The sons and daughters of those who sang those hymns now mock such godly humility by calling it “worm theology.” But the Scriptural refrain to such thinking is “...all our righteous acts are like filthy rags” (Isaiah 64:6, NIV). Self-admiration cannot stand in the face of God’s holiness and our wretchedness.

9) Healing Emotional Wounds - But notwithstanding what you are and deserve, God in His great love sent His son to die for His children. He did not do that because He saw in you something of more worth or value than what He saw in others. No doubt many others have more humility, morality, and kindness than can be found in you. But notwithstanding what you are, from the councils of eternity He chose you, in spite of what you are, not because of what you are. There is no reason why anyone should respect or esteem you, considering what you have done to God — least of all God Himself.

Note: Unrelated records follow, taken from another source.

First-principles data

ordered K₀.₅Li₀.₅Ta₀.₅Nb₀.₅O₃ (F-43m) by MS2 (remark: doubtful: it includes the strain energy of another functional's geometry) => enthalpy of formation -2.56 eV/atom
(001) B20 MnSi surface, 6.7 Å film by LDA => vacuum work function 4.60 eV
Na₃Ta₂NbO₉ (P-3m1) by TPSS => calculated bandgap 2.06 eV
M-YTaO4 (C2/c), (010) surface, 16.6 Å film by PBE => nearest-neighbor distance averaged over all atoms 1.957 Å, slab thickness d between the centres of the outermost atoms 15.81 Å, smallest interatomic separation 1.861 Å
NiSi, (001) slab, about 8 Å thick, with Co for the outermost Ni by PBEsol => DOS near EF (about ±0.2 eV) 0.439 states/eV per atom
InGa₂N₃ (P6₃mc), Al substitutional on Ga (site 2 of 2), 1 in 12 by PBEsol => calculated largest energy gap near the Fermi level 0.648 eV, calculated energy gap between occupied and unoccupied states 0.648 eV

Ultimately, to resolve this problem of self-admiration, you must begin to think less of yourself and more of God. You must value not what you are, but what He is, the Holy God of all creation. In reversing the order, putting God upon the throne and taking yourself off the throne, you will find solution to your problem.

In redeeming you, God saved you to be a bondservant of Christ and of His Church. You were not saved to lord it over anyone, just to serve. Although saved, you are not yet fully sanctified. For this reason you see yourself as being something you are not: important. This lies at the bottom of your hurt feelings; it is a lack of recognition of who you are, how important you are and how significant you are. Healing emotional wounds Scripturally makes great demands on the child of God.